[Haskell-cafe] Re: #haskell works

Thu Dec 20 08:01:59 EST 2007

Tim Chevalier wrote:
> On 12/14/07, Dan Piponi <dpiponi at gmail.com> wrote:
>> There have been some great improvements in array handling recently. I
>> decided to have a look at the assembly language generated by some
>> simple array manipulation code and understand why C is at least twice
>> as fast as ghc 6.8.1. One the one hand it was disappointing to see
>> that the Haskell register allocator seems a bit inept and was loading
>> data into registers that should never have been spilled out of
>> registers in the first place.
> 
> Someone who knows the backend better than I do can correct me if I'm
> wrong, but it's my understanding that GHC 6.8.1 doesn't even attempt
> to do any register allocation on x86. So -- register allocator? What
> register allocator?

That's not entirely true - there is a fairly decent linear-scan register 
allocator in GHC

http://darcs.haskell.org/ghc/compiler/nativeGen/RegAllocLinear.hs

the main bottleneck is not the quality of the register allocation (at 
least, not yet).

The first problem is that in order to get good performance when compiling 
via C we've had to lock various global variables into registers (the heap 
pointer, stack pointer etc.), which leaves too few registers free for 
argument passing on x86, so the stack is used too much.  This is probably 
why people often say that the register allocator sucks - in fact it is 
really the calling convention that sucks.  There is some other stupidness 
such as reloading values from the stack, though.

-=-=-=-=-

__Task item__
Using the Haskell-cafe message about register allocation in GHC, list the people whose names appear in it.

__Recorded data__
-=-=-=-=-

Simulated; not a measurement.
{"formula": "KYbW2O8", "space_group": "C2/c", "property": "relaxed structure and ground state", "method": {"name": "optB86b-vdW", "program": "VASP 6.6.1", "in_general": "The crystal is relaxed with density functional theory in VASP, a plane-wave PAW code, using optB86b-vdW, a nonlocal van der Waals functional, with spin. DFT starts from a learned potential's guess (PET-MAD or PET-OMat) where that lies near the starting structure, and from the starting structure too where the guess goes far. A few collinear magnetic orders are tried wherever a moment survives, and the relaxation keeps the starting symmetry unless such an order lowers it. All this is at 0 K, for perfectly ordered crystals, without zero-point energy, spin–orbit coupling or a Hubbard U. VASP gives the energies, forces and stresses, and our own optimiser moves the atoms and the cell, with the stress corrected for the finite cutoff.", "caveats": ["The ground state's runs didn't search the filling of the open d or f shell, so a state of lower energy, perhaps with a gap, may have been missed."]}, "notes": ["Yb's 4f electrons are in the valence. Functionals often place such levels poorly, and we haven't tested optB86b-vdW on them."], "values": {"volume_Å3_per_atom": 13.03, "density_g_per_cm3": 7.52, "formation_energy_eV_per_atom": -2.579, "band_gap_eV": 0.0, "magnetic_order": "ferromagnetic", "net_spin_moment_μB_per_formula_unit": 1.0, "largest_atomic_spin_moment_μB": 0.83}, "structure": {"cell": {"a": 10.639, "b": 10.328, "c": 7.507, "beta": 130.7}, "sites": [["K", "4e", 0, 0.202, 0.25], ["Yb", "4e", 0, 0.7718, 0.25], ["W", "8f", 0.1977, 0.4997, 0.7349], ["O", "8f", 0.0233, 0.3907, 0.9705], ["O", "8f", 0.1239, 0.0832, 0.6868], ["O", "8f", 0.1921, 0.4246, 0.4465], ["O", "8f", 0.2232, 0.1593, 0.1243]], "relaxed_in": "optB86b-vdW", "starting_structure": "a calculated one from the Materials Project", "before_relaxation": {"space_group": "C2/c", "cell": {"a": 11.215, "b": 10.847, "c": 7.488, "beta": 131.01}, "sites": [["K", "4e", 0, 0.2136, 0.25], ["Yb", "4e", 0, 0.7749, 0.25], ["W", "8f", 0.1947, 0.4967, 0.7015], ["O", "8f", 0.01, 0.3902, 0.961], ["O", "8f", 0.1493, 0.1068, 0.7021], ["O", "8f", 0.1848, 0.4412, 0.4371], ["O", "8f", 0.1944, 0.1422, 0.1247]]}}, "notes_on_the_results": {"notes": ["Relaxed KYbW₂O₈: space group C2/c, 24 atoms in the primitive cell, 13.03 Å³ per atom, 7.52 g/cm³", "Neighbours: K has 12 O at 2.78 to 3.38 Å [2 more O at 3.84 Å]. Yb has 8 O (6 at 2.24 to 2.31 and 2 at 2.70 Å). W has 6 O at 1.80 to 2.26 Å [WO₆ octahedron, uneven bonds, angles 73 to 105°]. O1 has 2 W at 1.97 and 2.11 Å, 1 Yb at 2.25 Å and 1 K at 2.99 Å. O2 has 1 W at 1.80 Å, 1 Yb at 2.24 Å and 2 K at 2.89 and 3.38 Å. O3 has 2 W at 1.81 and 2.26 Å (134° apart) and 2 K at 2.78 and 2.81 Å. O4 has 1 W at 1.83 Å, 2 Yb at 2.31 and 2.70 Å and 1 K at 3.11 Å. The shortest W–W distance is 3.28 Å, Yb–W 3.55 Å, K–W 3.67 Å and K–Yb 3.76 Å.", "DFT ends in this structure both from the starting structure and from a learned potential's guess.", "Formation energy: −2.579 eV per atom, from bcc K (space group Im-3m), fcc Yb (space group Fm-3m), bcc W (space group Im-3m) and O₂ molecules.", "Magnetism: ferromagnetic, with a net moment of 1.00 μB per formula unit (μ₀M = 0.075 T). The moments within atomic spheres, whose radii are about 0.4 of each atom's shortest bond and so grow with it, are Yb 0.83, O4 0.03 μB.", "This is the lowest state found from eight collinear starts. On the structure relaxed from parallel spins, rougher runs with fewer k-points give the states these energies in meV per Yb, by the share of Yb–Yb pairs that are opposed: parallel, 0; half at 4.07 Å and none at 6.03 Å, +11.7; none at 4.07 Å and all at 6.03 Å, +14.2; all at 4.07 Å and all at 6.03 Å, +16.5. The list leaves out further states, from +26 up.", "Band gap (optB86b-vdW): none, so it is a metal. Its Fermi level lies about 0.1 eV below a gap of about 3.0 eV, with 2 holes between them for every 24 atoms. The density of states at the Fermi level, averaged over about 0.1 eV, is 0.90 per eV per atom. Its spin polarisation is 100%, in favour of the minority spin. It is a half-metal: the majority spin has a gap of 3.45 eV, with the Fermi level 0.31 eV above the gap's lower edge."]}, "run_times": {"this_calculation": ["The learned potential PET-MAD, first guess at the structure, which DFT may not use (24 atoms): 14 s on 4 vCPUs (AMD EPYC).", "VASP, optB86b-vdW single point, 14 runs: from 4.3 min (24 atoms, 16 k-points, spin-polarised, light settings) to 5.1 h (48 atoms, 24 k-points, spin-polarised, light settings) on 32 vCPUs, summing to 21 h.", "The learned potential PET-OMat, finite-difference Hessian to precondition DFT's relaxation, 6 runs: from 10 s (24 atoms) to 17 s (48 atoms) on 4 vCPUs, summing to 74 s.", "VASP, optB86b-vdW relaxation, 5 runs (24 atoms, spin-polarised): from 3.3 h (150 k-points, 5 steps) to 8.0 h (160 k-points, 4 steps) on 32 vCPUs, summing to 28 h.", "VASP, optB86b-vdW relaxation, unfinished (48 atoms, 32 k-points, spin-polarised): 5.0 h on 32 vCPUs (AMD EPYC).", "VASP, optB86b-vdW single point, unfinished (48 atoms, 80 k-points, spin-polarised): 10 h on 32 vCPUs (AMD EPYC).", "VASP, optB86b-vdW single point with band energies (24 atoms, 160 k-points, bands at 187 k-points, spin-polarised): 2.9 h on 32 vCPUs (AMD EPYC).", "Together these used 2141 vCPU-hours."]}}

-=-=-=-=-

__Task response__
The people named are:
- Tim Chevalier
- Dan Piponi